Q3: The program's second attempt to channel the array from init to sum fails. What is different about this case?

A3: printf is called in between init_array and sum_array. This means that printf uses that stack space before sum_array, and so it may overwrite or change the memory contents there to no longer be what init_array left behind.

3) Clobbering Memory

Q1: When i changes from 2 to 3, execute disassemble in GDB to see exactly what assembly instruction is responsible for changing i at that point. As a tip, the => will point to the instruction that is about to be executed, so the one that changed i comes before this. Where does this instruction come from in the C code?

A1: The instruction is addq $0x1,0x28(%rsp), which comes from the i++ in the code.
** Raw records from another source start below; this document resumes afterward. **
Computed properties of Zr2Nb3CrN6 (P3m1)

This crystal was derived from Hf2Nb3CrN6 (P3m1; itself made from NbN by substitution) by replacing Hf by Zr.

Structure relaxed by PBEsol in our DFT code. Also run on that structure: the hybrid HSE06 (our DFT code). Relaxed separately: the machine-learned potential MACE-MPA-0.

Computing times, on virtual CPUs of a shared AMD EPYC server
Method | k-points | One run
PBEsol (our DFT code) | 11×11×2 | 82 s on 1 CPU
r2SCAN (our DFT code) | 11×11×2 | 61 s on 1 CPU
OFR2 (VASP) | 11×11×2 | not given
HSE06 (our DFT code) | 10×10×2 | 56 s on 8 CPUs
MACE-MPA-0 | n/a | under 1 s on 1 CPU
PBEsol+DMFT (w2dynamics) | 12×12×2 | not given
One run is the wall time to compute the 12-atom cell from scratch, at fixed geometry with those k-points, plus any analysis of its bands, orbitals and charges, which differs between methods. DMFT's k-points and times are for primitive cells, which can have fewer atoms, and one run covers its bands and all the iterations of its loop.

A machine-learned potential finds that this structure, once disturbed, distorts and gains at least 12 meV per atom. HSE06 tends to make a metal's bands too wide and its moments too large, so a GGA is often nearer to measurement. The density of states is a broadened average over interpolated bands, and can be 20% or more from the value at the Fermi level itself. Bulk Zr2Nb3CrN6 was computed with parallel spins. At its relaxed geometry under PBEsol, the lower of two antiparallel starts ends within 15 meV per magnetic atom, so the true order is left open.

Trigonal, P3m1 (No. 156), with a = 3.118 Å, c = 15.037 Å
N 1a (0, 0, 0.9891), 1b (1/3, 2/3, 0.1689), 1c (2/3, 1/3, 0.3494), 1a (0, 0, 0.5161), 1b (1/3, 2/3, 0.6563), 1c (2/3, 1/3, 0.8208)
Cr 1c (2/3, 1/3, 0.5847)
Nb 1b (1/3, 2/3, 0.4303), 1a (0, 0, 0.7404), 1b (1/3, 2/3, 0.9056)
Zr 1c (2/3, 1/3, 0.0793), 1a (0, 0, 0.2591)

At 0 K, MACE-MPA-0 finds it unstable, with imaginary vibration in a supercell of 48 atoms (down to 96i cm⁻¹).

Property | PBEsol | HSE06 | MACE-MPA-0
Formation energy (eV/atom) | −1.298 | n/a | −1.127
Spin moment per atom (μB) | 0.16 | 0.16 | n/a
Volume per atom (Å³) | 10.55 | n/a | 10.98
Bulk modulus (GPa) | n/a | n/a | 275
Density of states within 0.4 eV of E_F (states/eV per atom) | 0.41 | 0.30 | n/a

It has no band gap in PBEsol. It has none in HSE06 either. Dynamical mean-field theory (PBEsol+DMFT in w2dynamics; U = 5.7 eV and J = 0.7 eV on Cr d; U = 3.1 eV and J = 0.48 eV on Nb d; a static U of 6 eV on N p) describes the paramagnet at 600 K. Such results depend on U and J, and some true Mott insulators stay metals. The paramagnet is a bad metal, in which d electrons of Cr scatter too strongly to form quasiparticles, so it has no mass enhancement. It has unscreened d moments of up to 2.0 μB.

Q2: When i changes from 5 to 0, execute disassemble again in GDB to see exactly what assembly instruction is responsible for changing i at that point. It looks like it's a different instruction from the one changing i before. What is that instruction? Where does it come from in the C code? What code is thus responsible for clobbering i?

A2: The instruction is movq $0x0,(%rsp,%rax,8), which comes from the arr[i] = 0 in the code. Thus, the code responsible for clobbering i is the assignment to arr[i] = 0, since i gives an address too far when we do the pointer arithmetic and then we assign zero to the value of i and start the loop all over again as a result!